22 October, 2009

R comes with a rich set of probability distributions, and four consistent ways of accessing them: r, d, q, and p. If you combine these with the name of the distribution - rnorm(), dnorm(), qnorm(), and pnorm(), for example - you can generate random numbers, find the value of the function at a specific point, produce a critical value, and calculate a p-value. Let's look at each of these functions, but we'll use the F distribution.

When you want to generate random numbers, use the r prefix, as in rf() for the F distribution. Most distributions require one or more parameters to define the shape of the distribution. For the F distribution, you need the degrees of freedom for the numerator (df1) and the denominator (df2). To generate n=50 random numbers, you would type

rf(n=50, df1=15, df2=20)

If you generate many random numbers and plot a histogram, you can see the approximate shape of that F distribution.

hist(rf(100000, df1=15, df2=20), breaks=100, col="gray", xlab="F", main="")

The d prefix, such as df(), is useful for finding the value of the F function, called its density, at any value of the statistic. In other words, d gives you the height of the probability distribution. Again, for the F distribution, you need to supply the degrees of freedom for the numerator and the denominator, and in this case you need to specify the value of F for which you want the F function. For an F value of 2.3, with 15 and 20 degrees of freedom, the F function is given by:

df(x=2.3, df1=15, df2=20)

You can use this to calculate likelihoods, and you can use it to plot the exact curve for a function.

F <- seq(from=0, to=6, by=0.01)

dF <- df(x=F, df1=15, df2=20)

plot(F, dF, type="l", lwd=3, col="blue")

This is useful if you ever want to visualize the shape of a probability distribution.

The q prefix, as in qf(), is how you obtain critical values from a probability distribution. By default, R will integrate the probability starting from the left tail. If you want to get the probability starting from the right tail, be sure to set lower.tail=FALSE. For an F distribution, you can get a right-tailed critical value by specifying the degrees of freedom, a probability (our alpha value for a critical value), and the lower tail.

alpha = 0.05

qf(p=alpha, df1=15, df2=20, lower.tail=FALSE)

To get two-tailed critical values, you'll need to do them separately and its clearer if you set lower.tail in both cases (TRUE for the lower critical value, and FALSE for the upper critical value).

alpha = 0.05

lowerCriticalValue = qf(p=alpha/2, df1=15, df2=20, lower.tail=TRUE)

upperCriticalValue = qf(p=alpha/2, df1=15, df2=20, lower.tail=FALSE)

Critical values are most commonly needed for generating confidence intervals.

statistic = 3.2

standardError = 1.7

myDf = 22

alpha = 0.05

tcrit = qt(alpha/2, df=myDf, lower.tail=FALSE)

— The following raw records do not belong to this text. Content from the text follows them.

Compound; Space group; System; Functional; Remark; Result
monoclinic AgPbBr₃; Pm, monoclinic; neutral Vac_Pb center, cell size N_atoms = 35; r²SCAN+rVV10; doubtful; net spin moment of the cell 2 μB
ZnIn2VO6; P1; neutral V-on-In antisite (site 1 of 2), 30-atom cell; PBEsol; -; "net spin moment of the cell 5 μB; largest spin moment on one atom 1.197 μB"
CaMgP₂Se₆; -; neutral Mg_P center in a sheet, cell size N_atoms = 30; r2SCAN; doubtful: the moment doesn't fit the electron count, so bands are partly filled on this k-mesh; "net spin moment of the cell 2 μB; largest spin moment on one atom 0.147 μB"
monoclinic H₄MnO₂Cl₂; C2/m, monoclinic; Se_Cl center, 1 of 8 replaced; r2SCAN; not the ground state; "net spin moment of the cell 19 μB; largest spin moment on one atom 4.550 μB"
Mg2MnCl6; -; neutral Cl vacancy (next to 1 Mg and 2 Mn) in a sheet, 27-atom cell; r²SCAN+rVV10; -; "net spin moment of the cell 14 μB; largest spin moment on one atom 4.563 μB"
wolframite-type gallium tantalate; -; H_O center (next to 2 Ga and 1 Ta), 1 of 16 replaced; PBEsol; -; net spin moment of the cell 1 μB
quadruple perovskite LuFe₄Cu₃O₁₂; -; neutral Vac_Fe center, cell size N_atoms = 40; HSE06; doubtful; "net spin moment of the cell 20.25 μB; largest spin moment on one atom 4.056 μB"
orthorhombic ordered In₀.₃₇₅Ga₀.₂₅Al₀.₃₇₅As; P222, orthorhombic; neutral Vac_As center (next to 2 Al, 1 Ga and 1 In), cell size N_atoms = 32; HSE06; doubtful; "net spin moment of the cell 0.000 μB; largest spin moment on one atom 0.000 μB"
EuI2; P21/c; Cl substituting for I (4-fold site), 1 in 16; PBEsol; -; "net spin moment of the cell 56 μB; largest spin moment on one atom 6.938 μB"
hexagonal tricalcium silicate; P6₃mc, hexagonal; neutral Vac_Ca center, cell size N_atoms = 36; PBEsol; doubtful; net spin moment of the cell 0.000 μB
orthorhombic RbPS₃; Immm, orthorhombic; neutral S_P center, cell size N_atoms = 40; r²SCAN+D3(BJ)-ATM; -; "net spin moment of the cell 1 μB; largest spin moment on one atom 0.208 μB"
zinc-blende BeS; F-43m; Br substituting for S, 3.7% Br; PBEsol; doubtful; "net spin moment of the cell 0.228 μB; largest spin moment on one atom 0.004 μB"
scheelite-type ScVO4; I41/a; Ni substituting for V, 1 in 4; PBEsol; -; "net spin moment of the cell 3 μB; largest spin moment on one atom 1.304 μB"
trigonal Al₃B₃As₄Sb₂; P3m1, trigonal; Te_As center (site 2 of 4), 1 of 12 replaced; r2SCAN; doubtful; "net spin moment of the cell 0.134 μB; largest spin moment on one atom 0.025 μB"
triclinic Fe₃Al₂Si₃; P1̄, triclinic; Sn_Al center (15-fold site), 1 of 8 replaced; PBEsol; -; "net spin moment of the cell 1 μB; largest spin moment on one atom 0.186 μB"
Ta3NbO10; Cm; N substituting for O (site 8 of 8), 10% N; r2SCAN; -; net spin moment of the cell 1 μB
alpha-PbO2-type tin dioxide; -; Ru_Sn center, 1 of 8 replaced; r²SCAN+D3(BJ); -; net spin moment of the cell 2 μB
Ba4Fe3PbO12; Im-3m; Ca substituting for Ba, 1 in 8; HSE06; -; "net spin moment of the cell 24 μB; largest spin moment on one atom 3.655 μB"
Ba2OsH6; Fm-3m; neutral Ba vacancy, 36-atom cell; PBEsol; -; "net spin moment of the cell 2.001 μB; largest spin moment on one atom 0.440 μB"
tetragonal Y₂MnAsO₈; I4̄m2, tetragonal; neutral Vac_O center (next to 1 As), cell size N_atoms = 36; PBEsol; -; "net spin moment of the cell 6 μB; largest spin moment on one atom 1.436 μB"
cubic Ba₂IrZnO₆; Fm3̄m, cubic; F_O center, 1 of 18 replaced; r2SCAN; not the ground state; "net spin moment of the cell 8 μB; largest spin moment on one atom 1.234 μB"
rhombohedral NaBiZr₂O₆; R3, rhombohedral; Sn_Bi center, 1 of 4 replaced; PBEsol; -; "net spin moment of the cell 1 μB; largest spin moment on one atom 0.209 μB"
double perovskite MgLa₂GeO₆; -; Ta_Mg center, 1 of 4 replaced; SOGGA; -; "net spin moment of the cell 3 μB; largest spin moment on one atom 1.387 μB"
monoclinic MgTiNb₂O₈; C2, monoclinic; neutral Vac_Nb center (4-fold site), cell size N_atoms = 24; vdW-DF2; doubtful: the cell isn't fully relaxed; "net spin moment of the cell 5 μB; largest spin moment on one atom 0.921 μB"
monoclinic strontium metavanadate; C2/m, monoclinic; K_Sr center, 1 of 6 replaced; PBEsol; doubtful: the moment doesn't fit the electron count, so bands are partly filled on this k-mesh; "net spin moment of the cell 0.680 μB; largest spin moment on one atom 0.063 μB"
SnBiSbTe4; -; neutral Te-on-Sb antisite in a sheet, 28-atom cell; MS1; doubtful: the moment doesn't fit the electron count, so bands are partly filled on this k-mesh; "net spin moment of the cell 0.555 μB; largest spin moment on one atom 0.130 μB"
palmierite-type Ba₃Nb₂O₈; R3̄m, rhombohedral; Sc_Nb center, 1 of 4 replaced; r²SCAN+rVV10; -; "net spin moment of the cell 2 μB; largest spin moment on one atom 0.548 μB"
tetragonal CuHg₂AlS₄; I4̄, tetragonal; Au_Hg center (site 2 of 2), 1 of 10 replaced; vdW-DF-cx; doubtful; "net spin moment of the cell 0.390 μB; largest spin moment on one atom 0.067 μB"
monoclinic Nb₃WS₈; Cm, monoclinic; vanadium incorporated on the Nb sublattice (site 2 of 3), 1 of 9 replaced; HSE06; doubtful; net spin moment of the cell 8.542 μB
tetragonal Ta₂VO₆; P4₂/mnm, tetragonal; Ti_Ta center, 1 of 8 replaced; OFR2; not the ground state; "net spin moment of the cell 11 μB; largest spin moment on one atom 2.208 μB"
tetragonal Na₅HCl₄; I4/mmm, tetragonal; neutral Vac_Na center (next to 2 Cl and 4 H), cell size N_atoms = 30; PBEsol+D3(BJ); -; "net spin moment of the cell 1 μB; largest spin moment on one atom 0.914 μB"
gahnite (zinc aluminate); -; Ag_Al center, 1 of 8 replaced; PBEsol; doubtful: the moment doesn't fit the electron count, so bands are partly filled on this k-mesh; "net spin moment of the cell 1.541 μB; largest spin moment on one atom 0.565 μB"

DFT results

Calculations on CaGa8Y3 in R3m with DFT (PBEsol) yield a density of states within about 0.4 eV of the Fermi level of 0.473 states/eV per atom.
With DFT (PBEsol), we obtain for NiSi7TaW3 in Pmm2 a density of states within about 0.4 eV of the Fermi level of 0.514 states/eV per atom.
With OFR2, we obtain for Ag2LiPt9 in P-3m1 (+1.6% (0001) biaxial strain) a density of states within about 0.4 eV of the Fermi level of 0.815 states/eV per atom.
Calculations on AlGa2Te4 in Aem2 with DFT (r2SCAN) yield a density of states within about 0.4 eV of the Fermi level of 0.234 states/eV per atom.
With LAK, we obtain for Ca3O7Sc2 in I4/mmm (remark: doubtful: the average over energy may be far from the value at the Fermi level itself, and can even change the other way) a density of states within about 0.4 eV of the Fermi level of 0.846 states/eV per atom.
Calculations on Br2CrFGa in P4/mmm (↑↓↑↓ spin stacking of (001) planes) with DFT (PBEsol) yield a density of states within about 0.4 eV of the Fermi level of 0.152 states/eV per atom, a largest spin moment on one atom of 3.572 μB and an energy relative to the ferromagnetic start of -37.17 meV per Cr atom.
With DFT (r2SCAN), we obtain for Sn8Ge3Pb5 in Pm a density of states within about 0.4 eV of the Fermi level of 0.159 states/eV per atom.
Calculations on Ag2AuNi3Pd3Sn6 in R3 with DFT-LDA yield a density of states within about 0.4 eV of the Fermi level of 0.366 states/eV per atom.
Calculations on Ag8In3Sn in R3m (uniaxially strained by +2% along [0001]) with TASK yield a density of states within about 0.4 eV of the Fermi level of 0.318 states/eV per atom.
With AM05, we obtain for CrNbTaTiW4 in R-3m (ordered, space group R-3m, 100% unlike pairs) a density of states within about 0.4 eV of the Fermi level of 0.879 states/eV per atom.
With DFT (PBEsol), we obtain for ScAgIn2 in Pm-3m a density of states within about 0.4 eV of the Fermi level of 0.543 states/eV per atom and an energy relative to the Fm-3m order of -3.147 meV/atom.
Calculations on Hf3O2Ti in C2/m (lattice fixed to that of Hf3ZrO2) with DFT (r2SCAN) yield a density of states within about 0.4 eV of the Fermi level of 0.399 states/eV per atom.
Calculations on NiO6Sr2Ta in Fm-3m (without spin polarization) with optB88-vdW yield a density of states within about 0.4 eV of the Fermi level of 0.301 states/eV per atom and an energy relative to the ferromagnetic start of 134.0 meV per Ni atom.
Calculations on CrMn6V5 in Immm with DFT (PBEsol) yield a density of states within about 0.4 eV of the Fermi level of 0.706 states/eV per atom.
With hybrid DFT (HSE06), we obtain for Ge4Hf3Pd4Zr in Cm (uniaxially strained by -1% along [100]) a density of states within about 0.4 eV of the Fermi level of 0.200 states/eV per atom.
Calculations on Nb3NiO8 in Cm with rev-vdW-DF2+U yield a density of states within about 0.4 eV of the Fermi level of 0.214 states/eV per atom, a spin polarisation near the Fermi level of -2.27 % and a largest spin moment on one atom of 1.766 μB.
With DFT (PBEsol), we obtain for Ag3AlLa2 in Fmmm ([001], [010] shear strain component = +6.75%) a density of states within about 0.4 eV of the Fermi level of 0.730 states/eV per atom, an energy relative to the unstrained cell of 10.96 meV/atom and a shear stress of 2.258 GPa.
Calculations on Ta2Re2S5Te3 in P3m1 with HSE06+D3(BJ) yield a density of states within about 0.4 eV of the Fermi level of 0.550 states/eV per atom.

lowerConfidenceLimit = statistic - tcrit * standardError

upperConfidenceLimit = statistic + tcrit * standardError

The p prefix, as in pf(), is how you calculate a p-value from a probability distribution. As for the q prefix, R will always integrate starting with the lower tail. If you want the right tail, specify lower.tail=FALSE. Specify the value of F for which you want a p-value, the degrees of freedom, and whether you want the left tail or the right tail.

observedF = 3.7

pf(q=observedF, , df1=15, df2=20, lower.tail=FALSE)

To get a two-tailed p-value, simply double your probability.

2 * pf(q=observedF, df1=15, df2=20, lower.tail=FALSE)

Notice the symmetry in pf() and qf(): pf() takes q (the statistic) as its first parameter, and qf() takes p (the probability) as its first parameter.